## Task statement
In the data that follows, find the line with "alpha-NaMnO$_2$ & No."; transcribe it, every later line up to the one with "PdF3 & R-3 &", and that line as well, exactly and with no others.

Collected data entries
○ ○ ○ ○ ○
Simulation summary

crystal	symmetry	system	functional	remark	result
Mg-Ti co-doped wurtzite GaN with 16.7% Mg and 16.7% Ti on the cation sites	-	(0001) growth plane, -2% biaxial strain, disorder represented by a single quasi-random Ga₃₂Mg₈Ti₈N₄₈ supercell	r²SCAN+rVV10	not checked against measurements	open-circuit LA velocity along c, vL^D 8.05 km/s
CHCHCH adsorbed on Cu(111)	-	-	r²SCAN+rVV10//rev-vdW-DF2	the same calculation in rev-vdW-DF2 missed its lab check	formation energy with CH₄(g) and H₂(g) as reference states 4.55 eV
gas-phase reaction HfCl3(NH2) → HfCl3 + NH2	-	-	a collision-limit estimate on CCSD(T)//PBE0-D3(BJ)	not checked against measurements	log10 of an upper bound on the high-pressure rate constant in s⁻¹ at 200 °C -31.9; log10 of an upper bound on the high-pressure rate constant in s⁻¹ at 300 °C -23.4; log10 of an upper bound on the high-pressure rate constant in s⁻¹ at 400 °C -17.4
N-vacancy defect near the interface between Si₃N₄ and Si(001)	-	3-coordinated site (all Si) in amorphous Si₃N₄, 1.6 Å away from interface 2	DFT (r2SCAN)	one site in one model; shallow levels aren't counted	charge state stable for all Fermi levels in the Si band gap 1 e
the gas-phase dissociative ionization e⁻ + SnH3(SH) → SnH3⁺ + SH + 2 e⁻	-	-	r²SCAN-D4//ωB97X-D3(BJ)	not checked against measurements	thermodynamic threshold (T = 0 K) 10.74 eV
w-aluminum nitride	-	Mg_Al defect, charge 0, spin 1/2, about C3v symmetry, nucleus: Al with 4 N at 1.89 to 1.90 Å, 2.87 Å from the atom with the most spin	DD-PBE0 on HSE06 geometries	-	e²qQ/h of ²⁷Al 1.22 MHz; spin density integrated over the atom's Voronoi cell -0.004 electrons
amorphous-phase InGaZnO₄	-	O atom (bonded to 3 In and 1 Zn; to 2 In, 1 Ga and 1 Zn without the defect; 2.34 Å from the defect) at an O vacancy (charge +2; the missing O was bonded to 2 In and 1 Zn; nearest metals In at 2.0 Å, In at 2.1 Å, Zn at 2.8 Å, Zn at 3.5 Å and Ga at 3.6 Å)	DFT (r2SCAN)	not checked against measurements; a learned potential made the glass; includes a lasting rearrangement of the glass; without the cell's charged background, about 0.2 eV higher per unit of positive charge; with the core hole its sign may differ	initial-state contribution to the O 1s binding energy shift from the average over O atoms in the defect-free film 0.23 eV; initial-state O 1s core-level binding energy shift relative to the same atom in the defect-free structure -0.07 eV
O_Si defect 4.2 Å beneath the Si-terminated MnP-type RhSi(011) surface	-	b < a < c setting, O relaxes off-site	rev-vdW-DF2	this method missed its lab check on pure metals	energy to replace one silicon atom with oxygen, using gaseous H₂O minus H₂ as the source and solid silicon as the sink 3.87 eV
TiN(001)/a-HfO₂/a-SiO₂/TiN(001) with 1.7 nm⁻² of excess O	-	O atom (bonded to 2 Si at 1.60 to 1.63 Å with an angle of 156°; 2.5 Å from the defect's centre; 4.5 Å into the amorphous SiO2 from the electrode's outer plane) at F on O's site (2.1 Å into the amorphous SiO2 from the electrode's outer plane) in a stack	LAK ΔSCF on r²SCAN geometries	atoms' shifts narrowly missed their lab check; one small model of the interface	O 1s core-level shift (CLS) referenced to the same atom in the defect-free cell 0.72 eV
OH-terminated a-WO₃ (4.1 OH/nm²) as a model for tungsten native oxide	-	reaction Ru(cymene)(chd) → C16H21Ru* + H* (by C-H scission; Ru(cymene)(chd) = (1,3-cyclohexadiene)(p-cymene)ruthenium), at a gas pressure of 10 Pa, in a 1.46 nm² simulation cell	transition-state theory on rev-vdW-DF2//r²SCAN+rVV10	this method missed its lab check on sticking probabilities; a lower path may exist; an electron probably moves on adsorption; one patch of a glass that a learned potential made; the adsorbed molecule is an ion; the product can fall back, so it assumes a further step that takes 1 s; with estimated vibrations	log10 of the site-normalized net reaction rate in s⁻¹ at 150 °C, with competing channels neglected -19.0; log10 of the site-normalized net reaction rate in s⁻¹ at 250 °C, with competing channels neglected -18.4; log10 of the site-normalized net reaction rate in s⁻¹ at 350 °C, with competing channels neglected -18.0; log10 of the site-normalized net reaction rate in s⁻¹ at 450 °C, with competing channels neglected -17.7
reaction IrF₆(g) + 3/2 N₂H₄(g) → Ir(s) + 3/2 N₂(g) + 6 HF(g), per Ir atom deposited	-	-	rev-vdW-DF2	this method missed its lab check, putting depositions too far uphill	electronic contribution to the reaction energy -6.31 eV; Gibbs reaction energy at 200 °C, all gases at 1 bar each -10.02 eV; Gibbs reaction energy at 300 °C, all gases at 1 bar each -10.71 eV; Gibbs reaction energy at 400 °C, all gases at 1 bar each -11.42 eV
Pca2₁ Hf₀.₅Zr₀.₅O₂ with 9.38% Ba on cation sites, compensated by vacancies on 4.69% of O sites	-	cell and ions relaxed to zero stress, single Zr₁₅Hf₁₄Ba₃O₆₁ SQS cell, single-domain state, 1 along the long axis, 3 along P measured from the fluorite phase	DFT (PBEsol)	not checked against measurements; a more distorted form of the stress-free polar phase is lower	C11 300 GPa; C22 275 GPa; C33 305 GPa; C23 98 GPa; C13 123 GPa; C12 136 GPa
a-Al₂O₃ (7.2 OH/nm²)	-	N atom (bonded to H and 2 C, and to Al of the surface) of intact adsorbed HNEtMe, θ = 0.90 nm⁻²	HSE06 ΔSCF on r²SCAN+rVV10 geometries	not checked against measurements; one small patch, and a learned potential made the glass; the surface is metastable, as it has a lower form	core-level N 1s binding-energy shift (relative to N bonded to H and 2 C in gaseous HNEtMe) 1.03 eV
HfCp2Cl2 adsorbed on bare Mo(110)	-	adsorbed without dissociation, 0.89/nm²	vdW-DF2	the same calculation in r2SCAN+rVV10 missed its lab check; at best metastable, as a reacted form is lower in r2SCAN+rVV10	adsorption energy, defined as E(adsorbate/surface) − E(surface) − E(free adsorbate) -0.98 eV
Au	Fm-3m	free-standing 1.91 nm thick (111) film, 8 atomic layers, 300 K, current along [10-1]	DFT (r2SCAN)	not checked against measurements	ballistic conductance per unit width G/W 22.1 G₀/nm; ballistic conductance per unit area 0.898 ×10¹⁵ S/m²; bulk-normalized ballistic conductance per area 0.995; bulk-normalized conductivity (CRTA, same τ as bulk) 0.964
gas-phase dissociative ionization e⁻ + LaCl2(OMe) → LaCl(OMe) + Cl⁺ + 2 e⁻	-	-	PBE0-D3(BJ)//ωB97X-D3(BJ)	not checked against measurements	thermodynamic threshold (T = 0 K) 18.20 eV
the aqueous conversion of [Ru(C3H2O4)(H2O)4] (octahedral, singlet, ligand bound by 2 carboxyl O) to [Ru(C3H2O4)(H2O)5] (octahedral, singlet, ligand bound by 1 carboxyl O)	-	balanced by liquid water; ligand, in any protonation state: malonate	PBE0-D3(BJ)/SMD//B3LYP-D4 with no outer waters	not checked against measurements	ΔG⦵ at 25 °C 17.4 kJ/mol
SnH₃Cl⁻(g) → SnH₃(g) + Cl⁻(g)	-	-	ωB97M-V//ωB97X-D3(BJ)	not checked against measurements	reaction energy for dissociation at 0 K 0.92 eV
gas-phase dissociation Ir(Me-amd)(C2H4)⁺ → Ir(C2H4)⁺ + Me-amd	-	Me-amd: N,N'-dimethylacetamidinato	ωB97M-V//ωB97X-D3(BJ)	not checked against measurements	reaction energy for dissociation at 0 K 4.83 eV
amorphous Si₃N₄ surface with 4.3 F/nm² and 4.3 NH/nm²	-	etch step (*N)3SiF + HCl(g) → (*N)2SiClF + *NH (HCl breaking the Si-N back bond), site: Si, initial bonds: F 1.58 Å, N 1.73 Å, N 1.77 Å, N 1.80 Å, bond broken: 1.77 Å, cell area: 1.16 nm²	r²SCAN+rVV10	one patch of a glass that a learned potential made; one site of one small amorphous model; the saddle covers only a later part of the step; the surface is metastable, as it has a lower form; so low a frequency is only rough	lower-bound value of the transition structure's imaginary frequency 111 1/cm
CoCl₂(101̄4)	-	top Co atom (originally bonded to 5 Cl) carrying 1 Me2amd (the surface has 1 Cl fewer; Me2amd = N,N'-dimethylacetamidinate), 1.49 nm^2 surface supercell	r²SCAN+rVV10	another spin state is close in energy	Bader charge on Co 1.20 e; overall QTAIM (Bader) charge of the ligands -0.43 e; outward displacement of the Co atom 0.21 Å; shortest Co-surface bond distance, d_min 2.36 Å; number of bonds anchoring the cobalt atom to the surface that remain 4
diffusion of the Mo self-interstitial along the coincidence interface of tetragonal MoSi2(110) with β-Si3N4(0001)	-	3:1 lattice match, 29.9° rotation, strains of 3.1% and 2.8% in Si₃N₄	RPBE	the same calculation in r2SCAN missed its lab check; an idealized interface; metastable, as the host can rebuild around the defect; a path might leave an antisite behind	migration energy along [1̄11] 2.35 eV; migration barrier in the plane, perpendicular to [1̄11] 2.35 eV; migration barrier along the easiest direction, referenced to bulk 1.09 eV; migration barrier in the easiest direction minus the bulk's, plus the segregation energy -5.60 eV
otherwise H-passivated Si(001)-2×1 surface with non-rebonded SB steps	-	reaction Cl* + H* → HCl(g) (recombinative desorption) at two neighbouring atoms of a step's edge (Si-Cl and Ge-H), periodic surface cell, 4.73 nm²	RPBE//r²SCAN+rVV10	r2SCAN+rVV10 missed its lab check on barriers; a spin crossing wasn't calculated; a state with two lone dangling bonds may have a lower, spin-polarized form; its electronic state is in doubt; no saddle was found	forward activation energy 2.23 eV
gas-phase reaction CoBr2 + H2 → CoHBr + HBr	-	-	PBE0-D3(BJ)	not checked against measurements; the saddle lies below the separated products; oxidative addition wasn't searched	apparent enthalpy barrier of the single step at 298 K, relative to infinitely separated reactants 133.2 kJ/mol; ΔS‡ (298 K, 1 bar), one step, relative to separated reactants -78 J/(mol K)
Computed values

formula & symmetry & system & functional & remark & result & experiment \\
\hline
BiSbTe₃ & - & Se_Te defect (next to 2 Bi and 1 Sb) in a sheet, substitution level 1/12 & SCAN & doubtful & CBM depth below vacuum 4.61 eV & - \\
Cu₂SO₄ (copper(I) sulfate) & Fddd & two-dimensional structure, 2L & r2SCAN+D4 & - & directionally averaged hole effective mass (harmonic mean) 2.191 m_0 & - \\
Pd2Ga & Pnma & (010) surface, 6.2 Å film & PBE & - & specific surface energy 1.33 J m-2 & - \\
TaMoSe₄ & P-6m2 & As_Se defect (next to 3 Mo), substitution level 1/16 & PBE & doubtful & density of electronic states g(E) within roughly 0.4 eV on either side of the Fermi level 0.486 states/eV per atom & - \\
Sn₄Se₃STe₄ & - & two-dimensional structure & PBE & - & density of electronic states g(E) within roughly 0.4 eV on either side of the Fermi level 0.275 states/eV per atom; ΔE_mix vs. isostructural 2D SnSeTe and 2D SnSTe 1.786 meV/atom & - \\
NaO₂ (sodium superoxide) & - & slab model of the (010) surface, thickness ~8 Å, N replacing the outermost O atoms & PBEsol & - & average nearest-neighbor distance 1.607 angstrom; geometric thickness (center to center of the outermost atoms) 6.555 angstrom; separation between a replacement atom and the closest atom in the rest of the thin film 1.227 angstrom & - \\
tetragonal SiS2 & I-42d & - & PET-OMat-S (machine-learned potential) & - & V/N 23.3 Å³/atom & volume = 21.34 Å³/atom (diffraction) \\
LiF & Fm-3m & - & PBEsol & - & average ε_∞ 2.088; n_avg (long-wavelength limit, mean over directions) 1.445; extraordinary minus ordinary refractive index 0.000 & electronic permittivity = 1.9 (cubic), refractive index = 1.394 \\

First-principles data

Formula	Symmetry	Case	Theory	Result	measured
tetragonal Al₅CuRh₄	#123	-1.2% biaxial strain in the (001) plane	HSEsol	calculated VBM–CBM gap 0.0 eV	-
C12H4F4Br2O2	P-1	-	r²SCAN+D3(BJ)	formation energy -0.4 eV/atom	-
orthorhombic Al₂HfNi₂Pd₂Ti	#31	-1% biaxial strain in the (001) plane	PBEsol	volume per atom 14 A^3/atom	-
orthorhombic As₂La₄PSb	#65	-2.25% biaxial strain in the (001) plane	TM	calculated VBM–CBM gap 0.0 eV	-
tetragonal O₄Pb₂Zr	#139	-	vdW-DF	volume per atom 17 A^3/atom	-
orthorhombic Co₂Mo₃Ni₂Ta	#42	-	HSE06	volume per atom 13 A^3/atom	-
trigonal F₆Li₂Sn	#150	+2% biaxial strain in the (10-10) plane	RS-DDH	calculated VBM–CBM gap 11.1 eV	-
wurtz-kesterite Cu₂S₄SiZn	-	-1.5% uniaxial strain along [100], other dimensions held	revPBE0	calculated VBM–CBM gap 4.0 eV	unstrained Cu2S4SiZn (α, orthorhombic): band gap 3.25 eV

DFT results

formula & symmetry & system & functional & result & experiment \\
\hline
alpha-NaMnO$_2$ & No. 12 & - & r2SCAN+U & density 4.23 g/cm³ & NaMnO2 (β, Pmmn): density 4.2 g/cm³ \\
UFeCoSi$_2$ & No. 129 & NM calculation & r2SCAN & density 9.63 g/cm³; cohesive energy 5.25 eV/atom; states at Fermi level 1.011 per eV per atom & - \\
Tl4GeTe3 & Cc & - & r2SCAN+rVV10 & density 8.31 g/cm³; energy above competing phases 33 meV/atom; cohesive energy 2.88 eV/atom & - \\
BaPd$_2$Sb$_2$ & No. 123 & - & r2SCAN+rVV10 & density 7.77 g/cm³; energy above competing phases 103 meV/atom; cohesive energy 4.11 eV/atom; states at Fermi level 0.33 per eV per atom & - \\
PdF3 & R-3 & - & r2SCAN & density 5.28 g/cm³; energy above competing phases -99 meV/atom; cohesive energy 3.17 eV/atom & - \\
GdLuAl4 & F-43m & - & r2SCAN & density 6.16 g/cm³; energy above competing phases 11 meV/atom; cohesive energy 4.33 eV/atom; states at Fermi level 0.39 per eV per atom & - \\
TmNi2Sn & P63/mmc & - & r2SCAN & density 10.10 g/cm³; energy above competing phases 44 meV/atom; states at Fermi level 0.45 per eV per atom & - \\
B1 HfN & - & - & PBE & density 13.60 g/cm³; cohesive energy 7.50 eV/atom; states at Fermi level 0.31 per eV per atom & density 13.8 g/cm³ (NaCl type, X-ray density), cohesive energy 7.99 eV per atom (NaCl type) \\
NiGeO$_3$ & No. 161 & - & r2SCAN+U & density 6.30 g/cm³; energy above competing phases 85 meV/atom & - \\
Li$_2$PdTl & No. 216 & - & r2SCAN & density 8.11 g/cm³; energy above competing phases -27 meV/atom; cohesive energy 2.72 eV/atom; states at Fermi level 0.35 per eV per atom & - \\
MnBe$_2$C$_2$ & No. 164 & - & r2SCAN+rVV10 & density 4.28 g/cm³; energy above competing phases 145 meV/atom; cohesive energy 5.39 eV/atom; states at Fermi level 0.05 per eV per atom & - \\
NaMnOF & No. 156 & - & r2SCAN+U & density 3.56 g/cm³; energy above competing phases 117 meV/atom & - \\
TaNiGe & No. 62 & - & r2SCAN & density 12.37 g/cm³; energy above competing phases -85 meV/atom; cohesive energy 5.95 eV/atom; states at Fermi level 0.45 per eV per atom & - \\
Cs$_3$Zn$_4$Sb$_5$O$_{18}$ & No. 5 & - & r2SCAN+rVV10 & density 4.94 g/cm³; cohesive energy 4.15 eV/atom & - \\
Li$_2$BaSn & No. 59 & - & r2SCAN & density 3.94 g/cm³; energy above competing phases -29 meV/atom; cohesive energy 2.68 eV/atom; states at Fermi level 0.07 per eV per atom & - \\
TlTiB$_2$O$_5$F & No. 9 & - & r2SCAN & density 4.64 g/cm³; cohesive energy 6.08 eV/atom & - \\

Calculations on Na2CdBr4 (space group Cmmm) (-1.5% uniaxial strain along [001]) with HSE06 yield a maximum first-shell Cd–neighbour separation r_max of 2.806 Å and an average lateral strain of 0.428 %. Calculations on Hg₂Cd₃Se₄Te (space group No. 44) ((100) plane strained biaxially by -2%) with r2SCAN yield a maximum first-shell Cd–neighbour separation r_max of 2.795 Å and a perpendicular strain ε_⊥ along the (100) normal of 2.086 %. With r2SCAN+D3(BJ), we obtain for C₁₀H₁₀Cl₂CdN₆O₂ (space group No. 2) a maximum first-shell Cd–neighbour separation r_max of 2.606 Å. With HSE06, we obtain for Ag₂CdSiS₂Se₂ (space group No. 5) (uniaxial strain ∥ [010]: +0.8%) a maximum first-shell Cd–neighbour separation r_max of 2.676 Å and an average lateral strain of -0.311 %. With HSE06, we obtain for LiCdInSe₃ (space group No. 8) ((010) plane strained biaxially by +1%) a maximum first-shell Cd–neighbour separation r_max of 2.718 Å and a perpendicular strain ε_⊥ along the (010) normal of -0.677 %. Calculations on Pb₃CdSeTe₃ (space group No. 8) ((001) plane strained biaxially by +2%) with r2SCAN yield a maximum first-shell Cd–neighbour separation r_max of 3.735 Å and a perpendicular strain ε_⊥ along the (001) normal of -1.839 %. With r2SCAN, we obtain for Sr₂CdGeN (space group No. 11) ((001) plane strained biaxially by -3%) a maximum first-shell Cd–neighbour separation r_max of 2.155 Å and a perpendicular strain ε_⊥ along the (001) normal of 2.276 %. Calculations on Pd₂CdIn₅ (space group No. 38) with r2SCAN yield a maximum first-shell Cd–neighbour separation r_max of 2.896 Å. Calculations on CdZnTe₂ (space group No. 33) (uniaxial strain ∥ [001]: -3.6%) with r2SCAN yield a maximum first-shell Cd–neighbour separation r_max of 2.833 Å and an average lateral strain of 0.976 %.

Ga4Sb3N (No. 215) was studied in PBEsol (remark: doubtful), where its electronic density of states near the Fermi level (within about 0.2 eV) equals 0.449 states/eV per atom. intermetallic MnCo (No. 123) was studied in LDA (VWN), where its Fermi-level density of states equals 1.379 states/eV per atom, its mean Fermi velocity ⟨v_F⟩ equals 3.067 10⁵ m/s, its spin polarization near E_F equals 4.00 % and its largest local spin magnetic moment μ_spin equals 0.465 μ_B.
○ ○ ○ ○ ○
## Response
alpha-NaMnO$_2$ & No. 12 & - & r2SCAN+U & density 4.23 g/cm³ & NaMnO2 (β, Pmmn): density 4.2 g/cm³ \\
UFeCoSi$_2$ & No. 129 & NM calculation & r2SCAN & density 9.63 g/cm³; cohesive energy 5.25 eV/atom; states at Fermi level 1.011 per eV per atom & - \\
Tl4GeTe3 & Cc & - & r2SCAN+rVV10 & density 8.31 g/cm³; energy above competing phases 33 meV/atom; cohesive energy 2.88 eV/atom & - \\
BaPd$_2$Sb$_2$ & No. 123 & - & r2SCAN+rVV10 & density 7.77 g/cm³; energy above competing phases 103 meV/atom; cohesive energy 4.11 eV/atom; states at Fermi level 0.33 per eV per atom & - \\
PdF3 & R-3 & - & r2SCAN & density 5.28 g/cm³; energy above competing phases -99 meV/atom; cohesive energy 3.17 eV/atom & - \\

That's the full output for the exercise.